#### Exercise text
::::::::
With the publication of the recent study by ARIS, the American Religious Identification Survey, which shows an increase in the number of folks who claim to have "no religion" and a corresponding decline in the overall religiosity of Americans, the 'survey' wars have heated up.
The news headlines reporting the ARIS results shouted that America was losing its reeligious tilt. Then came stories suggesting that all polls really show are the biases of its authors. Others, wisely so I think, pointed out that no poll can capture the complexity of the religious orientation. Finally, in a column on Religious Dispatches, Konstantin Petrenko states his belief that all the ARIS survey shows is the new American apathy toward religion and things religious.
This is not the first tempest to be found in the religious tea pot. Earlier in the year, a group published a study that charged the people at Baylor University, a school associated with Southern Baptists, with manipulating data. The Baylor poll showed an increase in the religious orientation of America. Of course, there then followed days of rebuttals by the Baylor folks and then rebuttals of the rebuttals.
::::::::
#### Directions
In one to three sentences, explain what has caused the 'survey' wars to heat up, according to the text on surveys of American religion.

#### Data for review
::::::::
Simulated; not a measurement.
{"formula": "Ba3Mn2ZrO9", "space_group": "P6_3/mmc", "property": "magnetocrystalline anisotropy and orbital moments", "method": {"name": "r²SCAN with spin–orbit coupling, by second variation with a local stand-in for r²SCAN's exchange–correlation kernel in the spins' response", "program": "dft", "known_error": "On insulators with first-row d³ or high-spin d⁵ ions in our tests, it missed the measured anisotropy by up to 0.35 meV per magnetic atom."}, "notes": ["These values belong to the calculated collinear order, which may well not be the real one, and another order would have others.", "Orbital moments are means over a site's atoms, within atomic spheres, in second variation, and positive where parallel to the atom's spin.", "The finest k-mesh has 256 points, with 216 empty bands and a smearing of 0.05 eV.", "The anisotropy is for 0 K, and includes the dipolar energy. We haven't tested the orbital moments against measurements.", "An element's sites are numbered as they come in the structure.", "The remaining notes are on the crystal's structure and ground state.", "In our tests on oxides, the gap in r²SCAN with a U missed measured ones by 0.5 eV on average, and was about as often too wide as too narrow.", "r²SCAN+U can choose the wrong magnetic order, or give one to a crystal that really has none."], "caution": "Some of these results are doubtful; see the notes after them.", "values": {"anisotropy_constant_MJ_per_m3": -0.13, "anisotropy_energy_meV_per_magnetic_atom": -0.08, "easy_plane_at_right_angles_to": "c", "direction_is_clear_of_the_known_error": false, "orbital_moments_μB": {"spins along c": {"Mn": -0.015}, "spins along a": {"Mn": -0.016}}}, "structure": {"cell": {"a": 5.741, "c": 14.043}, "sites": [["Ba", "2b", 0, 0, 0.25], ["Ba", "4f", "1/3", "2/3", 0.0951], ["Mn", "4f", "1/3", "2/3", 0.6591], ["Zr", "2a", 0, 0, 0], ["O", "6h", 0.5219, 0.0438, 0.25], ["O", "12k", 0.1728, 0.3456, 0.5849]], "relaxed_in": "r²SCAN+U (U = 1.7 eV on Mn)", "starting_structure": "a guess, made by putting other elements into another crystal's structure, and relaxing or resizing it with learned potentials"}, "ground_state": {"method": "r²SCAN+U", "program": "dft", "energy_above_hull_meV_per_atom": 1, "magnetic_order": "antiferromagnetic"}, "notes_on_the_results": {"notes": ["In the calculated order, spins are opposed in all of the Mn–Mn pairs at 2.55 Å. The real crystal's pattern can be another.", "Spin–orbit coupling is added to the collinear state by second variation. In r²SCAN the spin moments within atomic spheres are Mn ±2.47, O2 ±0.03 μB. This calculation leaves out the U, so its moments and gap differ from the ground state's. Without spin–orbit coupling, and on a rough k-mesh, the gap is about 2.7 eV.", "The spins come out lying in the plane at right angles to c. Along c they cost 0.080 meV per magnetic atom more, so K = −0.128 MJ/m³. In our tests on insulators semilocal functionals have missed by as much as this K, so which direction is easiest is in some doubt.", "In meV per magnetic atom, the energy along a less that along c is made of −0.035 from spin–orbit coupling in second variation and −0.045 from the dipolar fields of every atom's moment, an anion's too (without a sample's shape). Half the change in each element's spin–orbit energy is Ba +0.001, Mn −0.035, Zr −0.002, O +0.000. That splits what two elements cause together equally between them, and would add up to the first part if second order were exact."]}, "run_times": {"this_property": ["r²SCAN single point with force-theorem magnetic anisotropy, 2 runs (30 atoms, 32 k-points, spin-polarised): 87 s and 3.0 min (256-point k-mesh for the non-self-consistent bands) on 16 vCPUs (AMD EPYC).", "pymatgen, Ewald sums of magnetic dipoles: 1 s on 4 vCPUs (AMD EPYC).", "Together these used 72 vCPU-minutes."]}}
::::::::
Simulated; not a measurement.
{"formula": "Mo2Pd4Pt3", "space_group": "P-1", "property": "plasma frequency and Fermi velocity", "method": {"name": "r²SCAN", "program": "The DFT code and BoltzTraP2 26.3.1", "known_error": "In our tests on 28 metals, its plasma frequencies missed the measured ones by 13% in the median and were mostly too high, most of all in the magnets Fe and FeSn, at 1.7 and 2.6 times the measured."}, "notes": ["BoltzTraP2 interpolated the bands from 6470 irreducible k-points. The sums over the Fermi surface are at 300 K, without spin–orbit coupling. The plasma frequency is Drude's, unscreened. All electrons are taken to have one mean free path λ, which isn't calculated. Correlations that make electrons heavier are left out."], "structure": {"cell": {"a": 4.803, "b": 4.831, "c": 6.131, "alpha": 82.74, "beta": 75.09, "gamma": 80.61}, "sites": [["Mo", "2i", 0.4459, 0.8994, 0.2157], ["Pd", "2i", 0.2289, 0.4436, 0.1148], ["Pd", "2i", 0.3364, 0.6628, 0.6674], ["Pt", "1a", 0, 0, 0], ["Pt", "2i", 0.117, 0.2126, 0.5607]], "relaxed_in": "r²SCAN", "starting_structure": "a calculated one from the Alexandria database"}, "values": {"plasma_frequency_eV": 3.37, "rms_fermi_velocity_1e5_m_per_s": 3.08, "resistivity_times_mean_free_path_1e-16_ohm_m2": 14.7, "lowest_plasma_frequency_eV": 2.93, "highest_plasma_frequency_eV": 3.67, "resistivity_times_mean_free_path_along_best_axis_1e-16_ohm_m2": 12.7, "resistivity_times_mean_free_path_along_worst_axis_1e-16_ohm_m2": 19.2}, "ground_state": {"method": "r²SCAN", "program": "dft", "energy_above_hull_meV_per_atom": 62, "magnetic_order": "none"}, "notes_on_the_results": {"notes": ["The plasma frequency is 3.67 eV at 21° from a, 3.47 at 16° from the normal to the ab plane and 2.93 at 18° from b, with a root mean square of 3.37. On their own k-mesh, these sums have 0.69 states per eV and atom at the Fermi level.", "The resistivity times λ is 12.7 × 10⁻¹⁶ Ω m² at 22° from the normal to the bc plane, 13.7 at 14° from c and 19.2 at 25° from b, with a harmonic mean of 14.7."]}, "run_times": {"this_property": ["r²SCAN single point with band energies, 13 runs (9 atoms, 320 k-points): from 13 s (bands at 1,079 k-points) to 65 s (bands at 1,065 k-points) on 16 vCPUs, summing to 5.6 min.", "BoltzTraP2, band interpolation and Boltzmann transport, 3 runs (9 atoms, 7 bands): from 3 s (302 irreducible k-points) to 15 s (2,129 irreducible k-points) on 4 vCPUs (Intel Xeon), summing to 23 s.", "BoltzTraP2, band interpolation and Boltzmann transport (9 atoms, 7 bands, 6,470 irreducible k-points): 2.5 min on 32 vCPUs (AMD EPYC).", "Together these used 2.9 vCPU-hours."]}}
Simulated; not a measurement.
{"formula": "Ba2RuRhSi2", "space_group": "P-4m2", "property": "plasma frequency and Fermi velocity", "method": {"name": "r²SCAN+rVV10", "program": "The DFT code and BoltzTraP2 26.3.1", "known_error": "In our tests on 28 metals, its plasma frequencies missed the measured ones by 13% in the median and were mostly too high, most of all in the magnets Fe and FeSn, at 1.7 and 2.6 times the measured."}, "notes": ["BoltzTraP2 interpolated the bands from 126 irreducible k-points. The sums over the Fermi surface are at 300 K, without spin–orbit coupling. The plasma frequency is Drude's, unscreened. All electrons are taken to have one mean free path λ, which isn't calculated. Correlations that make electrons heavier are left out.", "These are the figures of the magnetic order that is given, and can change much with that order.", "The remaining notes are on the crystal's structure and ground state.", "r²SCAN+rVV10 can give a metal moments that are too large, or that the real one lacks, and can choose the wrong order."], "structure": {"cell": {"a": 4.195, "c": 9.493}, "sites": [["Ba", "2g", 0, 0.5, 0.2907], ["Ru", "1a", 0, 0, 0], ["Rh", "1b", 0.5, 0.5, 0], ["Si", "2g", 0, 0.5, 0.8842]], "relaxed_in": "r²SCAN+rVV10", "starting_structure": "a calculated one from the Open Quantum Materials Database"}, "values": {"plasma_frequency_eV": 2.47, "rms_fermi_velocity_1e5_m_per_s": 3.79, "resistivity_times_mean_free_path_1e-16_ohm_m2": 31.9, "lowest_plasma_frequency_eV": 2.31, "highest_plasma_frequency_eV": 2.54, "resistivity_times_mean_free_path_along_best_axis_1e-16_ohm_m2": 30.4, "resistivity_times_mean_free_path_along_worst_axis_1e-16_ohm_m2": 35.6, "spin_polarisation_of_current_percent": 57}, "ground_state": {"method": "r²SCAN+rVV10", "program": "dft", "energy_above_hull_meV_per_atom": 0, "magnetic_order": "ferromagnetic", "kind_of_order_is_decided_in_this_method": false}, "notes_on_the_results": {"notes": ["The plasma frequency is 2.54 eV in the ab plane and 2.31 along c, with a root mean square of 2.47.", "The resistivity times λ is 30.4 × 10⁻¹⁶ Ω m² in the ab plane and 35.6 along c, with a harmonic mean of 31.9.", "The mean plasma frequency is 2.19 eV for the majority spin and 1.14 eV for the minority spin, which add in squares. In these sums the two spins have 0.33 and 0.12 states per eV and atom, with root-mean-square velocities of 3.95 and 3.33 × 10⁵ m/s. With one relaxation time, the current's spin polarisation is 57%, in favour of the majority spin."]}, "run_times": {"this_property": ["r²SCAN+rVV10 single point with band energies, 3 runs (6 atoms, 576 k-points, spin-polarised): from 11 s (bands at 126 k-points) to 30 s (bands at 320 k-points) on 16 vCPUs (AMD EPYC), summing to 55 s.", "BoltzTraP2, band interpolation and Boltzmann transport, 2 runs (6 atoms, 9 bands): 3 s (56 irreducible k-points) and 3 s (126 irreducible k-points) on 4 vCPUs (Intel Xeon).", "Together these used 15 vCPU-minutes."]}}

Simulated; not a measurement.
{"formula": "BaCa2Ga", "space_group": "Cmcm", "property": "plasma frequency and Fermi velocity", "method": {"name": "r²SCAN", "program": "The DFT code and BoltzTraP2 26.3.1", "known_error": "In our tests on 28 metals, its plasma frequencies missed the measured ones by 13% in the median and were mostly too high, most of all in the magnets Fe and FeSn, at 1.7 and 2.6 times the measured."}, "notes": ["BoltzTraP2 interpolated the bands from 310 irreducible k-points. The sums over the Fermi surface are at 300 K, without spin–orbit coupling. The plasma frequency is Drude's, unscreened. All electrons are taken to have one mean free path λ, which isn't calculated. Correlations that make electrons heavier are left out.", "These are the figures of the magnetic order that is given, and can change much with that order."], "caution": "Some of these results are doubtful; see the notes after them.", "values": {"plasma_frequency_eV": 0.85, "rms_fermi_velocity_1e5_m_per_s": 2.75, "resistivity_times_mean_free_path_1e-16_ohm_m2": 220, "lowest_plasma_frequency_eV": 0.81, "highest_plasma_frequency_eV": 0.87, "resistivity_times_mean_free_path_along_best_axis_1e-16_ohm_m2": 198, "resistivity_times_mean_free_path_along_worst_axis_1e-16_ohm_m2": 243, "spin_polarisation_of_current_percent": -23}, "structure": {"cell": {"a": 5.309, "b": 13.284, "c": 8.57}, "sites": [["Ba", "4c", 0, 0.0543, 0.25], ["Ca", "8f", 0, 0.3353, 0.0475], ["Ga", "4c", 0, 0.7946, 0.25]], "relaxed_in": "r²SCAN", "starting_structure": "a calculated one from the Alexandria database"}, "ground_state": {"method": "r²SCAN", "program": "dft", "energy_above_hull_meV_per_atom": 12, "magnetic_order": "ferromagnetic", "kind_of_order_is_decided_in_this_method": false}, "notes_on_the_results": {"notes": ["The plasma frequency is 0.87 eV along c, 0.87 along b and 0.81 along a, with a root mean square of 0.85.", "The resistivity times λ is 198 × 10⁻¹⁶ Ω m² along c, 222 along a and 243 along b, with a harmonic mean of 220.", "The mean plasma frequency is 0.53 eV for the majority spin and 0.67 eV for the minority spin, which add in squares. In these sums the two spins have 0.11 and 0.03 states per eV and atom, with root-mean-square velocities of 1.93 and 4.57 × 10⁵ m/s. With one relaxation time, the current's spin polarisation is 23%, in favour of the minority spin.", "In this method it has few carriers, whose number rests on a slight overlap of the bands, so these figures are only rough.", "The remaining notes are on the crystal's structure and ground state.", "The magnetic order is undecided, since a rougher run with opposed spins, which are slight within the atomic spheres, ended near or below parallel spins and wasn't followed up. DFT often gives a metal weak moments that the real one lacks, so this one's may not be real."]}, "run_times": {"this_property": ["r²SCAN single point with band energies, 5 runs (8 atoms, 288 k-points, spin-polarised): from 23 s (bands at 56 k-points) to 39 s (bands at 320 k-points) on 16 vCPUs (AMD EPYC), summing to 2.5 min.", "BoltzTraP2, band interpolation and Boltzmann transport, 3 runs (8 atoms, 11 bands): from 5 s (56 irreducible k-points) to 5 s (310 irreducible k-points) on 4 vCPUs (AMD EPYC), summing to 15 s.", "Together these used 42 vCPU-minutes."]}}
::::::::
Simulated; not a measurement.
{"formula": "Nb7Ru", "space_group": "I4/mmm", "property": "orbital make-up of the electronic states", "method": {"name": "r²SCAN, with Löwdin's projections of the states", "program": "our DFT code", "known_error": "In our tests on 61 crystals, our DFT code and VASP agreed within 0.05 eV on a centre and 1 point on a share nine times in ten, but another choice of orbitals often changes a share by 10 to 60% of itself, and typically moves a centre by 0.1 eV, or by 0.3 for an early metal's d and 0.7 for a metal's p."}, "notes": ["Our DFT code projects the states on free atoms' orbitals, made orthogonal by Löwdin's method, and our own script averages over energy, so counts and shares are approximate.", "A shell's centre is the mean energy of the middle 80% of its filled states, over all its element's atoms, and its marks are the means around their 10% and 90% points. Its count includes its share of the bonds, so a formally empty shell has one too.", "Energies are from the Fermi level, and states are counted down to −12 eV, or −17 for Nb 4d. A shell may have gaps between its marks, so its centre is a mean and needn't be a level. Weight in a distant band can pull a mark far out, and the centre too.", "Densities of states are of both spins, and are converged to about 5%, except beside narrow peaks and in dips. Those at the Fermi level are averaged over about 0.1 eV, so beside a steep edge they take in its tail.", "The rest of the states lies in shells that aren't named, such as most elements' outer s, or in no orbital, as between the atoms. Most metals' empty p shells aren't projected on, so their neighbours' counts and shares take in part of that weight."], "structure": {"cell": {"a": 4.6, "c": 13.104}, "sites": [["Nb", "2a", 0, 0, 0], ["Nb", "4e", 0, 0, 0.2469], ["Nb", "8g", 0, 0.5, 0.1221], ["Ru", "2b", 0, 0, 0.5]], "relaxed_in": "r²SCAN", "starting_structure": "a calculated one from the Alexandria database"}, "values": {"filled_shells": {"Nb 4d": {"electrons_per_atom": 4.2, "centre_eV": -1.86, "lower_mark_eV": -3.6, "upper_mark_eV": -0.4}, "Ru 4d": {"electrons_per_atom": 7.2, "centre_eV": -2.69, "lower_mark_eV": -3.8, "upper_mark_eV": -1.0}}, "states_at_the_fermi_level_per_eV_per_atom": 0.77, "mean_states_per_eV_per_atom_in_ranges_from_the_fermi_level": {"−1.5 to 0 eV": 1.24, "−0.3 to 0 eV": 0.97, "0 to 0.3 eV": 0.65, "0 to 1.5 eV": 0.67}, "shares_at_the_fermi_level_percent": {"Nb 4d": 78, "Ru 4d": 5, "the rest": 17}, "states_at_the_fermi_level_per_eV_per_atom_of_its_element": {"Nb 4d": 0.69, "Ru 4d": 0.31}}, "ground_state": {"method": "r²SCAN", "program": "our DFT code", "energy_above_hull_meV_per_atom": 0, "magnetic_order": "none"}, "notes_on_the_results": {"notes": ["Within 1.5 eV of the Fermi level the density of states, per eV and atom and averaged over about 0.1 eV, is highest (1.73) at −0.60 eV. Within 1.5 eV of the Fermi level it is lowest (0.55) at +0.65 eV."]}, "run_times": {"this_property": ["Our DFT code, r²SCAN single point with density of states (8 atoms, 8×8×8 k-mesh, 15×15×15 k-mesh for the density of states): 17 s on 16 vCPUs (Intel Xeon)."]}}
::::::::
#### Result
The 'survey' wars have heated up with the publication of the recent study by ARIS, the American Religious Identification Survey. That study shows an increase in the number of people who claim to have "no religion" and a corresponding decline in the overall religiosity of Americans.